Thank you for the opportunity to have us appear before you today.
My name is Dr. Lindsay Hundley, and I am the global threat intelligence lead at Meta. My work is focused on producing intelligence to identify, disrupt and deter adversarial threats on our platforms. I've worked to counter these threats at Meta for the past three years, and my work at the company draws on over 10 years of experience as a researcher focused on issues related to foreign interference, including in my doctoral work at Stanford University and during research fellowships at both Stanford University and Harvard Kennedy School.
I'm joined today by Rachel Curran, the head of public policy for Canada.
At Meta, we work hard to identify and counter foreign adversarial threats, including hacking and cyber-espionage campaigns as well as influence operations—what we call coordinated inauthentic behaviour, or CIB. Meta defines CIB as any coordinated effort to manipulate public debate for a strategic goal in which fake accounts are central to the operation. CIB occurs when users coordinate with one another and use fake accounts to mislead others about who they are and what they are doing.

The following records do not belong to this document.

{"formula": "cubic ruthenium aluminide", "sg": "#221", "case": "antisite mixing between the sublattices, long-range order parameter S = 0.51, with 1 fully ordered and 0 fully disordered", "xc": "LDA on PBEsol geometries", "remark": "run without spin, though such a defect may be magnetic", "DOS at E_F [states/(eV atom)]": 0.60, "energy per atom relative to the perfect crystal [eV atom⁻¹]": 0.261}
{"formula": "tetragonal dimolybdenum nitride", "sg": "#141", "case": "aluminum atoms randomly occupying molybdenum lattice sites, 6.2 defects per 100 lattice sites, i.e. 9% of the Mo sublattice", "xc": "LDA on PBEsol geometries", "remark": "the perfect host distorts too; even the perfect host changes shape in PBEsol, so it may not keep this structure", "DOS at E_F [states/(eV atom)]": 0.53}
{"formula": "cubic copper", "sg": "#225", "case": "freestanding 0.72-nm-thick (100)-oriented thin film, 4 atomic planes, ordered array of 7.8 O adatoms per nm² on the upper surface", "xc": "PBEsol on rescaled r2SCAN geometries", "N(E_F) per atom of the conductor [states/(eV atom)]": 0.366}
{"formula": "CoSi2", "sg": "Fm-3m", "case": "free-standing 0.71 nm thick (100) film, 5 atomic layers, both faces Si-terminated, with 7.1 H atoms/nm² adsorbed in an ordered layer on the top face", "xc": "PBEsol on rescaled r2SCAN geometries", "N(E_F) per atom of the conductor [states/(eV atom)]": 0.321}
{"formula": "tetragonal molybdenum disilicide", "sg": "#139", "case": "freestanding 0.23-nm-thick (110)-oriented thin film, 1 monolayer", "xc": "RPBE on rescaled r2SCAN geometries", "DOS at E_F [states/(eV atom)]": 0.738}
{"formula": "cubic molybdenum", "sg": "#229", "case": "randomly located hydrogen interstitial defects (H_i), concentration of 3.0 per 100 host sites", "xc": "PBEsol", "DOS at E_F [states/(eV atom)]": 0.57}
{"formula": "hexagonal niobium disilicide", "sg": "#180", "case": "freestanding 0.66-nm-thick (0001)-oriented thin film, 3 ML thick", "xc": "RPBE on rescaled r2SCAN geometries", "DOS at E_F [states/(eV atom)]": 0.784}
{"formula": "orthorhombic Al2Ti", "sg": "#65", "case": "Ti lattice sites left vacant at random, 6.2 defects per 100 lattice sites, i.e. 19% of the Ti sublattice", "xc": "PBEsol", "DOS at E_F [states/(eV atom)]": 0.51}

At Meta, we believe that authenticity is a cornerstone of our community. Our community standards prohibit inauthentic behaviour, including by users who seek to misrepresent themselves, use fake accounts or artificially boost the popularity of content. This policy is intended to protect the security of user accounts and our services and create a space where people can trust the people and communities that they interact with on our platforms.
We also know that threat actors are working to interfere with and manipulate public debate. They try to exploit societal divisions, promote fraud, influence elections and target authentic social engagement. Stopping these bad actors is one of our highest priorities, and that is why we've invested significantly in people and technology to combat inauthentic behaviour at scale.
The security teams at Meta have developed policies, automated detection tools and enforcement frameworks to tackle deceptive campaigns, both foreign and domestic. These investments in technology have enabled us to stop millions of attempts to create fake accounts every day and to detect and remove millions more, often within minutes after creation. Just this year, Meta has disabled nearly two billion fake accounts, and the vast majority, over 99%, were identified proactively.
Our strategy to counter these adversarial threats has three main components. First there are expert-led investigations to uncover the most sophisticated operations. Second is public disclosure and information-sharing to enable cross-societal defences, and third are product and engineering efforts to build the insights derived from our investigations and turn them into more effective, scaled and automated detection and enforcement.
A key component of this strategy is our public quarterly threat reports. Since we began this work, we've taken down and disclosed more than 200 covert influence operations from 68 countries that operated in 40 languages, from Amharic to Urdu to Russian to Chinese. Sharing this information has enabled our teams, investigative journalists, government officials and industry peers to better understand and expose Internet-wide security risks, including ahead of critical elections.
We've also shared detailed technical indicators linked to these networks in a public-facing repository hosted on GitHub, which contains more than 7,000 indicators of influence operations activity across the Internet.
Before I close, I'd like to touch on a few trends that we're monitoring in the global threat landscape.
To start, Russia, Iran and China remain the top three sources of foreign interference networks globally. We have removed nearly 40 operations from Russia that target audiences around the world, including four new operations in just this past quarter. Russian-origin operations have become overwhelmingly one-sided over the past two years, pushing narratives to support those who are less supportive of Ukraine.
Likewise, China-origin operations have evolved significantly in recent years to target broader, more global audiences, including in languages other than Chinese. These operations have continued to diversify their tactics, including targeting critics of the Chinese government, attempting to co-opt authentic individuals and using AI-generated news readers in an attempt to make fictitious news outlets look more legitimate.
Finally, we've seen threat actors increasingly decentralize their operations to withstand disruptions from any singular platform. We've seen them outsource their deceptive campaigns increasingly to private firms. We are also seeing them leverage generative AI technologies to produce higher volumes of original content at scale, though their abuse of these technologies has not impeded our ability to detect and remove these operations.
I would be happy to discuss any of these trends in more detail.
I want to close by saying that countering foreign influence operations is a whole-of-society effort, which is why we engage with our industry peers, independent researchers, journalists, government and law enforcement.
Thank you so much for your focus on this work. We look forward to answering your questions.